According to the discussion of YouTube video storage, what limitation did YouTube try to impose on non-premium users before pulling back on it?

### Passage provided

^^^^^^^^

But if they're not being watched, they don't consume bandwidth. YouTube's costs for hosting a video scale quite linearly with revenue derived from said video.

Is storage really that expensive at Google scale that this would constitute a real cost saving measure after engineering overhead of implementation and PR backlash?


YouTube stores at least 7ish copies of every video (different resolutions) and people record higher quality footage than they used and people have moved more away from bitrate-light vlogs to bitrate-heavy gaming videos.

And when you consider that hard drives have stagnated in price over the past few years, YouTube is doomed if it does not delete unprofitable videos. Unless prices to host content goes down, the whole thing becomes a sort of ponzi.


For a video that is viewed rarely enough they could store one (replicated) copy instead of seven (replicated) copies. Or turn off replication for six of those seven resolutions.


They're not replicas, they're different resolutions.


Yes but presumably there are storage replicas for each version of the video.

The suggested idea, which Google might already do, is to keep the low quality videos in less redundant storage on the theory that they can be re-encoded from the more durably stored original video if the underlying storage fails.


>And when you consider that hard drives have stagnated in price over the past few years, YouTube is doomed if it does not delete unprofitable videos

Not necessarily, is storage(and not retrieval) that much of a cost? and if so is youtube's revenue/storage cost actually decreasing? and if it is would the backlash for deleting people's videos worth the reputational cost? especially when you have an entire industry around small people trying to get big, the majority of which will never get there.

Youtube even tried putting a limitation on non-premium users watching 4k video and pulled back on it, can't imagine something as drastic as deleting videos would be worth it.


Cost of storage and cost of storage with a somewhat dependable backup strategy are two very different numbers. Chances are this "delete without naming a reason" clause resolves precisely to videos that won't be missed by many can get relegated to available until taken by bitrot without Google losing face.

Likely multiple stages downhill, from multiple site redundancy to single site but multiple hosts to multiple drives on a single host to single drive but still copied over if the drive reaches some scheduled EOL before of failure. Perhaps there's even a very last stage, available as long as that one drive is still powered up.

^^^^^^^^

### Dataset section
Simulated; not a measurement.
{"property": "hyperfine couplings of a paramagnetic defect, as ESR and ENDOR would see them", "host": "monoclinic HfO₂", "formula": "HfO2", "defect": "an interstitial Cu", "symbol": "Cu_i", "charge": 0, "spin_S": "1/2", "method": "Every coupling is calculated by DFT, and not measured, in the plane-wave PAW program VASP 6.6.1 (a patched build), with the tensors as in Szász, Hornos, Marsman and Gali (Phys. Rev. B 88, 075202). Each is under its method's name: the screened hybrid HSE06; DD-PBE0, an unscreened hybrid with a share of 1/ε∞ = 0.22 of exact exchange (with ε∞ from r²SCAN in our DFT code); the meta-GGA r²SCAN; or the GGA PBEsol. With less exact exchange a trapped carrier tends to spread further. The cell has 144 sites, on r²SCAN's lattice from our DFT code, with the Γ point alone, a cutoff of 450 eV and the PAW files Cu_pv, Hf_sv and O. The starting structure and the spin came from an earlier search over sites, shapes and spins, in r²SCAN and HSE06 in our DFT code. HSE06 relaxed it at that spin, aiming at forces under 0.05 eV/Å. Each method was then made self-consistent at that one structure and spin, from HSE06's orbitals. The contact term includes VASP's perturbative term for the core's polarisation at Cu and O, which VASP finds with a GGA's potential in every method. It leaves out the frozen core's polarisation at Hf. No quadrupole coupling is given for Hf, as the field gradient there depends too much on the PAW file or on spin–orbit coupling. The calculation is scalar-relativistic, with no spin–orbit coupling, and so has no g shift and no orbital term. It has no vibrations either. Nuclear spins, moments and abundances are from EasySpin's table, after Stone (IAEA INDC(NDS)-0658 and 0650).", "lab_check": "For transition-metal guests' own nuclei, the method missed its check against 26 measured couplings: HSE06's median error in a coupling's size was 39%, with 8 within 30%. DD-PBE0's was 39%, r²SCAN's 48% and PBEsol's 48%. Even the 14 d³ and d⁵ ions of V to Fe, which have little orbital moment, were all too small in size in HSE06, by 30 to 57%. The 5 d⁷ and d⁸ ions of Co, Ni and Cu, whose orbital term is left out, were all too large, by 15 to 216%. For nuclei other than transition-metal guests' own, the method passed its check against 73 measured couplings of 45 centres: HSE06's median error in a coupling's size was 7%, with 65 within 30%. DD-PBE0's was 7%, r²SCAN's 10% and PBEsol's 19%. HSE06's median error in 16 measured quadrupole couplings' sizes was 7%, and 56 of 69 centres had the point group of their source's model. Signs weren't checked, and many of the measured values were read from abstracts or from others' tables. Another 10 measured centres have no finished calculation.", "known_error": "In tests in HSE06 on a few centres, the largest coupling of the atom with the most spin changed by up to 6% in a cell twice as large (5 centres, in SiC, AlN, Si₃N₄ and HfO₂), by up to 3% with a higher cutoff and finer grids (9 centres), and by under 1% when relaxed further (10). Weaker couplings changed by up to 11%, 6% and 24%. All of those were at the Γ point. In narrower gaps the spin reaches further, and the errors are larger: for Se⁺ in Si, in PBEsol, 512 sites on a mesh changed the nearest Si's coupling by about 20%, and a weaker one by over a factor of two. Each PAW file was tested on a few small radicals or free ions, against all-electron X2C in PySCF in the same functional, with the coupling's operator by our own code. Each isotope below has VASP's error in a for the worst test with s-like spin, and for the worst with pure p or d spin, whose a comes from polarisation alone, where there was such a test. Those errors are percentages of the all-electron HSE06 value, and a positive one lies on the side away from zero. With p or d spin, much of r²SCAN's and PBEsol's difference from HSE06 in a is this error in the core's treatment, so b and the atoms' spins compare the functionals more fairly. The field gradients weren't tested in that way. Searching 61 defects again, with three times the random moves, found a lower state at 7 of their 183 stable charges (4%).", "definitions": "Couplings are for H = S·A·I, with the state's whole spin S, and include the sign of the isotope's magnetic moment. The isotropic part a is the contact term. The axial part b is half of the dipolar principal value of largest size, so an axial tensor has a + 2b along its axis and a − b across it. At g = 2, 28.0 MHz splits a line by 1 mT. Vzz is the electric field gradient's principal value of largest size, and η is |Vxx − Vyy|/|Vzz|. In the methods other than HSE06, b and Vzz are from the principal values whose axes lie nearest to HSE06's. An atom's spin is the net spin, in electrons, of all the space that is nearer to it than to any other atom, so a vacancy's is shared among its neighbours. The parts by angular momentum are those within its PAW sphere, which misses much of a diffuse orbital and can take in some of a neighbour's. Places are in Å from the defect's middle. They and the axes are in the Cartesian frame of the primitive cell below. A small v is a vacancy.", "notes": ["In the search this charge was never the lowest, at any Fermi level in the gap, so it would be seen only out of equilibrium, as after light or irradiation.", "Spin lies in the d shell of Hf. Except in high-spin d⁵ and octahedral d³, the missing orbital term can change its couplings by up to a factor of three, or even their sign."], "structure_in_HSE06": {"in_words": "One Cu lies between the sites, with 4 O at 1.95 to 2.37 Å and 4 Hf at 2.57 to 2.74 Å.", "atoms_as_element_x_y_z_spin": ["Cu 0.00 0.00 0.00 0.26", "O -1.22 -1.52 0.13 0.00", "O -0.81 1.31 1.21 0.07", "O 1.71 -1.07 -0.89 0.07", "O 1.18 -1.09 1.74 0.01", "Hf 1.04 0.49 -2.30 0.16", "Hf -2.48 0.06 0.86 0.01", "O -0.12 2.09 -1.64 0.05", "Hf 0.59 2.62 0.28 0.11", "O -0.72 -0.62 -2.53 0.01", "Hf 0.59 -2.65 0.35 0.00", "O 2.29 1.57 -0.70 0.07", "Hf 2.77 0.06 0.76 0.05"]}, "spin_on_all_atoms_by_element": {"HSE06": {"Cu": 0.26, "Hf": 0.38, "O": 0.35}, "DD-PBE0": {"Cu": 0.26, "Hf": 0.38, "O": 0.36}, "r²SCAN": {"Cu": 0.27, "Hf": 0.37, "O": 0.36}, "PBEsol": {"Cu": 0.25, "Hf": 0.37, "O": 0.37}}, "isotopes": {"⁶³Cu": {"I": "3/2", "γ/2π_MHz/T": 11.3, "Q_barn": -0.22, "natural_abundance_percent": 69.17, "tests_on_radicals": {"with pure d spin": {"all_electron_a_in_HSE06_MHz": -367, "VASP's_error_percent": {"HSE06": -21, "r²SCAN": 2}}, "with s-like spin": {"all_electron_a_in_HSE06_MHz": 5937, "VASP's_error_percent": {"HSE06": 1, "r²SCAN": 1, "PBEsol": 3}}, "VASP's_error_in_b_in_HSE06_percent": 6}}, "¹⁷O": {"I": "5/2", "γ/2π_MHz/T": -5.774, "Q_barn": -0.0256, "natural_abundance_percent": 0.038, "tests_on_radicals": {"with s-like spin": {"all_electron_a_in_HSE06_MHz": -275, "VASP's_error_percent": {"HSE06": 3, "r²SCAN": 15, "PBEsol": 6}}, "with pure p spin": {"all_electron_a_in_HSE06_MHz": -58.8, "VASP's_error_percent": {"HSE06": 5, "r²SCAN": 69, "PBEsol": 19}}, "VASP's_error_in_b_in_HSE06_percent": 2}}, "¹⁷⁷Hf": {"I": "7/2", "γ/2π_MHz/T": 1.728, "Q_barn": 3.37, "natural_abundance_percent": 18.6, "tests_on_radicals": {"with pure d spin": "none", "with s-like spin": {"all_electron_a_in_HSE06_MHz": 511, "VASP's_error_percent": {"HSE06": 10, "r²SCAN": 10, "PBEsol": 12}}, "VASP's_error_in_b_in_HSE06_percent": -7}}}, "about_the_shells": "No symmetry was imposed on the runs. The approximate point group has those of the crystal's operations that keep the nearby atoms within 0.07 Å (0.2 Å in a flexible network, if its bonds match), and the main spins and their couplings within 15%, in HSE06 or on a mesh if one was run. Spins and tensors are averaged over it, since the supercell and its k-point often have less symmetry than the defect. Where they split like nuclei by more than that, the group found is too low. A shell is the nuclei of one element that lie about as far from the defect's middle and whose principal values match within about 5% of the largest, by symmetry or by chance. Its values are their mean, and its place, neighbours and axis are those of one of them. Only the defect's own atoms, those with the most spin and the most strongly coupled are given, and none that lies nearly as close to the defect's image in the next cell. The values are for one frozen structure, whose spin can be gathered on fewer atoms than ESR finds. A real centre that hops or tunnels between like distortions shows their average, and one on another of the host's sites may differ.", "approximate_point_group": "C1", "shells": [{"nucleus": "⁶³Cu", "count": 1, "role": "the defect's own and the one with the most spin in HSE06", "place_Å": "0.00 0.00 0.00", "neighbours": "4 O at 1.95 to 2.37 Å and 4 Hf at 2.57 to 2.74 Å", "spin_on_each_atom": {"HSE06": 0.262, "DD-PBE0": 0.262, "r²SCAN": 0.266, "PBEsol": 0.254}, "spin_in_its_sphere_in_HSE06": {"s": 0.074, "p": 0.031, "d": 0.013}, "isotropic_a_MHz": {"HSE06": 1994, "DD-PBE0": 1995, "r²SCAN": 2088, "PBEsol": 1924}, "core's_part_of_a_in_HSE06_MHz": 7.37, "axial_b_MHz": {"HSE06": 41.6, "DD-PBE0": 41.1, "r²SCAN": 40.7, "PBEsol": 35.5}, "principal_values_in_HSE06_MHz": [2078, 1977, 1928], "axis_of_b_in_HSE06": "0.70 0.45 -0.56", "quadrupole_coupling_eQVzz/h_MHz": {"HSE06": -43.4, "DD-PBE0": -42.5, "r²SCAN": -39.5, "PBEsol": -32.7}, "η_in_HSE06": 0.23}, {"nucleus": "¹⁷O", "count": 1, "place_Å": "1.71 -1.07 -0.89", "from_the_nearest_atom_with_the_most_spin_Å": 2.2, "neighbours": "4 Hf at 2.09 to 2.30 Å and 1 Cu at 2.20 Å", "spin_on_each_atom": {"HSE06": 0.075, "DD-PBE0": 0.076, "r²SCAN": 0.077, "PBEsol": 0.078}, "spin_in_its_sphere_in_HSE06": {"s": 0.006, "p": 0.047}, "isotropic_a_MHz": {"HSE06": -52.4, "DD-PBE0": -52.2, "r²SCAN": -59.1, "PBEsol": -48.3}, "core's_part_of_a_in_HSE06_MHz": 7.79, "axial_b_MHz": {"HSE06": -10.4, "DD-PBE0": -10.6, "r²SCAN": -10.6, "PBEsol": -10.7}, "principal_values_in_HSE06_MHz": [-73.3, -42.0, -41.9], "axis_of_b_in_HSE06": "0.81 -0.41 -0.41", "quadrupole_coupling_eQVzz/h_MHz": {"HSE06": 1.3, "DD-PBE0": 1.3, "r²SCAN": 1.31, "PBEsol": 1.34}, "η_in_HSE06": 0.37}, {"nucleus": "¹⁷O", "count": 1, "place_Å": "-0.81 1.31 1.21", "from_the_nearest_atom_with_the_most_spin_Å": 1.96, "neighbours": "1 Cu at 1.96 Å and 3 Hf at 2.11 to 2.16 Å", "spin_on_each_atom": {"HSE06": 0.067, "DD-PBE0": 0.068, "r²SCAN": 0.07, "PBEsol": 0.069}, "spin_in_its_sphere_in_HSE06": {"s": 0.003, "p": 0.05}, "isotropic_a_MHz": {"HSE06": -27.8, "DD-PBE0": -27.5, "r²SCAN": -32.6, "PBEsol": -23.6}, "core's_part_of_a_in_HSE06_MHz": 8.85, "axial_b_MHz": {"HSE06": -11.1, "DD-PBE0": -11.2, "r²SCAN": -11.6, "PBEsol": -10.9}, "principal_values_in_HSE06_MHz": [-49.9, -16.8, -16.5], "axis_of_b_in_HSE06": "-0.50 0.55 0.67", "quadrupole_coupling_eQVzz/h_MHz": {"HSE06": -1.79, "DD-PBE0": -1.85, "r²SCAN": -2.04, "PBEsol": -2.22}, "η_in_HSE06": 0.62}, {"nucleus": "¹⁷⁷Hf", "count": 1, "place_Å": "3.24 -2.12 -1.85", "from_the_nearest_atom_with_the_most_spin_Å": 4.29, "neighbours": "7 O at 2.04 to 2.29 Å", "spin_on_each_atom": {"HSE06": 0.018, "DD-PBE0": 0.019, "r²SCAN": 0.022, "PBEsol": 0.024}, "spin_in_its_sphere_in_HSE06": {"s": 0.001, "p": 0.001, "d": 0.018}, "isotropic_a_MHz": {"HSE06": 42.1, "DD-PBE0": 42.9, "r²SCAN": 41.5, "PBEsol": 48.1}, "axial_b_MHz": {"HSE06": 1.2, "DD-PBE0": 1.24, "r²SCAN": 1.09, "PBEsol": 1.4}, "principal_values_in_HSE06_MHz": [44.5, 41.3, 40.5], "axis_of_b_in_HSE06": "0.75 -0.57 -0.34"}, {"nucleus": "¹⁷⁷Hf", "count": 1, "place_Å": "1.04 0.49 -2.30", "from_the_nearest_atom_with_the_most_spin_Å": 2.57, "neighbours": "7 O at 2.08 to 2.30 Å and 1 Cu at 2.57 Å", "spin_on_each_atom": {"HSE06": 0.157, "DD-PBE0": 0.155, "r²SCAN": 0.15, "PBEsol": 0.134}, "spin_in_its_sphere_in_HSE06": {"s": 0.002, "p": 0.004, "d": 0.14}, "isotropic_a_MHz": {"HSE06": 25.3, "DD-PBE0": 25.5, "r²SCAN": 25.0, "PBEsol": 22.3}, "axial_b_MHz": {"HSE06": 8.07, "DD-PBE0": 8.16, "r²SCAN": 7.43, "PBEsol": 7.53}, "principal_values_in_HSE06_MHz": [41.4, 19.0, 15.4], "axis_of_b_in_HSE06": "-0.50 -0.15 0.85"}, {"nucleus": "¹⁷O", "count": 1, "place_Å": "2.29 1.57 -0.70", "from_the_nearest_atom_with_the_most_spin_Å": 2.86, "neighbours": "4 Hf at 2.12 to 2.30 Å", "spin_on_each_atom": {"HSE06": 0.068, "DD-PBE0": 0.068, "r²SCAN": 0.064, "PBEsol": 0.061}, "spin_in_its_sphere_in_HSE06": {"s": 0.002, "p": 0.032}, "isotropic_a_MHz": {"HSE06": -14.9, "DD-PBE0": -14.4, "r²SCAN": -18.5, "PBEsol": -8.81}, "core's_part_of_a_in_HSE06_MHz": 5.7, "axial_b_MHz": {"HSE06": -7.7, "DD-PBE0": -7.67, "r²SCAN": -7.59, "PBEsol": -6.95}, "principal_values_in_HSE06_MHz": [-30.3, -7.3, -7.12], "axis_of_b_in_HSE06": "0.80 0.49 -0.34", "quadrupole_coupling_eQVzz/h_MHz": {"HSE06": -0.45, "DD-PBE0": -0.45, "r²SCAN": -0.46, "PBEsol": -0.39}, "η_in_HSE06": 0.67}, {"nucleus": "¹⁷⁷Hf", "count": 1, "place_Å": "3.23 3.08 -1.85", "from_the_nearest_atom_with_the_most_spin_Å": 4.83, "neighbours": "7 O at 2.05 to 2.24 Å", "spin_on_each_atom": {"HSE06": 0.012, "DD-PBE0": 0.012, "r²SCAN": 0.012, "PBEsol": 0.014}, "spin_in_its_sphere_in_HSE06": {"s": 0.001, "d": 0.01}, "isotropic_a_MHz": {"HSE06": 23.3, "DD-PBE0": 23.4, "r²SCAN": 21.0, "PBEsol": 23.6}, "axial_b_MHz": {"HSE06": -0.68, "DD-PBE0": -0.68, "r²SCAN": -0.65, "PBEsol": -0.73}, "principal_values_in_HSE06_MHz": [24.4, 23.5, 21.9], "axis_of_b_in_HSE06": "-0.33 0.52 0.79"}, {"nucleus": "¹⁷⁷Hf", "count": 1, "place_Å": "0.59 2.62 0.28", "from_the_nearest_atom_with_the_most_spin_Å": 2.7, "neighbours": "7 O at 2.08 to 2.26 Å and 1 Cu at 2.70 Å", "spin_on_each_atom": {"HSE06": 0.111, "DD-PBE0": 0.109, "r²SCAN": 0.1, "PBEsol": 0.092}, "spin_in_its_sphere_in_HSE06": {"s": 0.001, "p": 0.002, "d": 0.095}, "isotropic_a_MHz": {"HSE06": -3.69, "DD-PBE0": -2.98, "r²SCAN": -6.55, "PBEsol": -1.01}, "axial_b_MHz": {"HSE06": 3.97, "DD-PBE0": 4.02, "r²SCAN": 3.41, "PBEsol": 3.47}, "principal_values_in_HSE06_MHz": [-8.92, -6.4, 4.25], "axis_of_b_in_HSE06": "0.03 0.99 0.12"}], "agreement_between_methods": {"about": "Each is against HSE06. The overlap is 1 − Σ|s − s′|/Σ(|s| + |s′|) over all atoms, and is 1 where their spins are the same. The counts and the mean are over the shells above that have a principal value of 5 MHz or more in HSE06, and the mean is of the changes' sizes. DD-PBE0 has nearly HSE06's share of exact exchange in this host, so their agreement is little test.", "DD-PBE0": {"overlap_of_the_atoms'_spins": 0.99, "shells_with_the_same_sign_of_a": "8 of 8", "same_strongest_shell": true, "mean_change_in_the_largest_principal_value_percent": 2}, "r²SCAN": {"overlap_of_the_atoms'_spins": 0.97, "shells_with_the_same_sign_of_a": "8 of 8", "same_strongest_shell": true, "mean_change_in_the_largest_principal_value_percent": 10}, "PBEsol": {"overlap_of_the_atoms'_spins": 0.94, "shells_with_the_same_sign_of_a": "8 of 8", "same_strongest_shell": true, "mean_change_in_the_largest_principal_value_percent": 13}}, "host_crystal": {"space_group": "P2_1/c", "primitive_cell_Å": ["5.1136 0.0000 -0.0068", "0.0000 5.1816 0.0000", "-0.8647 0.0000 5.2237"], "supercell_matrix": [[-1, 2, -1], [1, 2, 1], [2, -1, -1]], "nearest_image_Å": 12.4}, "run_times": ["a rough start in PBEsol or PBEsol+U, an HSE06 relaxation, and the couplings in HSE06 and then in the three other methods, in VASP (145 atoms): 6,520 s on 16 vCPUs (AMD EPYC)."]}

^^^^^^^^

### Solution for this exercise
A limitation on watching 4k video.